For most of us, the word “Downtown” typically evokes visions of the bright lights and bustling streets of Manhattan, LA, Chicago or Las Vegas. We stare up at massive structures, glistening billboards and smell of the street… Times Square comes to mind, a vast chaotic series of ooos and aaahhhs as your mind is swept away by the magnificence of a place you love to visit but would scarcely want to live in.
I’m not knocking any of these places, they are truly unique and wonderful attractions. But they have, unfortunately, forever tainted our view of what a downtown can and should be. Like urban zoos, we visit for the “must see” attractions with wide eyes as we enjoy our token tourist experience.
I sat in a city council meeting this evening as a local radio host praised the city for undertaking a massive development project that is currently underfunded and overpromised on its rewards. Like so many, this gentleman, at no fault of his own, embraced the misconception so commonly held about our city centers… that downtown must be a place for high-end glitz and glamour, and most importantly, a place that draws people in from the outside suburbs and beyond. It must be an attraction, where people from all over can come and see, hear and even smell… as long as they do so behind the confines of a “barrier.”
Meanwhile, an overwhelming population of people who live in my downtown are fighting this project in the hopes of creating public space that will unite the city with a mixed use, flexible parcel that welcomes everyone, most of all, the people that live there.
What the gentleman who spoke didn’t understand, and what so many people across the country are struggling to wrap their minds around is that within the next 10 years, the our center in Rochester will see residential growth in the 5,000-7,000 population range. What does that mean?
It means, very simply, that our downtown, as well as city centers across America, have given up trying to be the Vegas Strip or Times Square. As we speak, they are trying to be… dare I say it…. neighborhoods!

Where the average American still sees our cities as places where people party, drink, see shows and watch sports, the truth is the new urban revival has as much to do with creating livability as it does entertainment. Young professionals are looking for a city they can live in, not just visit on occasion for a good time.

Amenities like public space and comfort additives, which are typically foreign to those who still view cities as places you “visit,” are more important than ever as old manufacturing plants and long-vacant office buildings are being repurposed into apartment space.

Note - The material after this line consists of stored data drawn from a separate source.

1. Ta segregated to the Σ3 (112)[1-10] coherent twin STGB in body-centred cubic Mo, replacing Mo, 2.74 solute atoms per nm²: DFT-r2SCAN (remark: the solute's site lies off the boundary plane) d_min(Ta-Mo) 2.76 Å, net Bader charge of the Ta solute atom 0.60 e, change in grain boundary normal expansion with respect to the clean boundary 0.03 Å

P located at the Σ5 (001) twist grain boundary of bcc Mo, one solute atom per 0.99 nm²
functional: RPBE
remark: only its sign in r2SCAN was checked against measurements
ΔW_sep per solute atom (Rice-Wang), solute at the most stable site of either fracture surface, negative for embrittlement: -1.93 eV

Co at the Σ7 twist grain boundary on the (111) plane of fcc Cu, one solute atom per 1.16 nm²
functional: PBEsol
remark: only its sign in r2SCAN was checked against measurements
ΔW_sep per solute atom (Rice-Wang), solute at the most stable site of either fracture surface, negative for embrittlement: 0.03 eV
Calculations on the (11-20) surface of AlBAs2 (space group R3m) (9.2 Å film) with PBE0@PBE yield an ionisation energy of 5.61 eV.
With DFT (PBEsol), we obtain for CoNi3Si4 (space group Pm) a V/N of 11.7 Å³ per atom.
Calculations on I on the Cl site in K2O6BrCl (space group R3m) (1 in 4) with HSE06@PBE yield a calculated largest energy gap near the Fermi level of 4.978 eV and a calculated energy gap between occupied and unoccupied states of 4.978 eV.
With DFT (PBEsol), we obtain for YSc2InN4 (space group I4/mmm) a cell parameter a of 4.642 angstrom and a c-axis length of 9.209 angstrom.
Calculations on the (001) surface of moganite (SiO2) (space group C2/c) (10.3 Å film) with rigid-ion Morse (force field) (remark: doubtful) yield a surface formation energy of 2.37 J/m². Experimentally, SiO2 (amorphous) has a mean surface energy of 0.26 J/m² (296 K, total surface energy (enthalpy), heat of solution).
With WC, we obtain for Al3InN4 (space group Pm-3m) (remark: doubtful: it includes the strain energy of another functional's geometry) an excess enthalpy over a mechanical mixture of Fm-3m AlN and Fm-3m InN of 253.6 meV/atom.
Calculations on a freestanding sheet of AlOCl (space group Pmmn) (2 layers) with DFT-LDA yield an ionisation energy of 7.89 eV.
With DFT (PBEsol), we obtain for La4N3H3 (space group P2/m) a ρ_calc of 5.933 g cm⁻³, an average nearest-neighbor distance ⟨dNN⟩ of 2.441 angstrom, a cell parameter a of 5.991 angstrom, a unit-cell parameter b of 4.004 angstrom, a c-axis length of 7.013 angstrom and a conventional unit cell angle β of 91.92 degrees.
With DFT (PBEsol), we obtain for Ga2InSb3 (11-20) (space group P3m1) (8.8 Å film) a conduction band minimum below the vacuum level of 3.99 eV.
With PBE0@PBE, we obtain for Mg3SSeTe (11-20) (space group P3m1) (4.3 Å film) a calculated E_gap of 4.49 eV.
Calculations on GaBSb2 (space group R3m) with r2SCAN meta-GGA yield an E_form of 0.22 eV per atom.
Calculations on CaCN2 (11-20) (space group R-3m) (3.7 Å film) with DFT-LDA yield an ionisation energy of 5.54 eV.
Calculations on Al4As3Sb (space group R3m) with DFT (PBE) (remark: without LO-TO splitting) yield a maximum zone-center phonon frequency (no LO-TO splitting) of 366 1/cm.
Calculations on B on the C site in HfNbCN (space group R3m) (1 in 7) with DFT (PBEsol) yield an electronic density of states near the Fermi level (within about 0.4 eV) of 0.314 states/eV per atom.
With WC, we obtain for a freestanding sheet of TaWS4 an electron work function of 5.85 eV.
Calculations on HfTiSe2Te2 (space group Pm) with rev-vdW-DF2 yield an electronic density of states near the Fermi level (within about 0.2 eV) of 0.337 states/eV per atom.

Our cities are changing, but the perception that a downtown needs to be a place exclusively for entertainment, like an urban zoo for curious outsiders to view behind glass still persists. Nothing is more off-putting to city residents than to feel that their needs are being ignored while the powers that be turn their home into an attraction that feeds the suburban curiosity. For our cities to survive and take that next step toward livability, and excitement, we need to remedy this misconception and reintroduce our downtowns as the booming residential neighborhoods they are quickly becoming.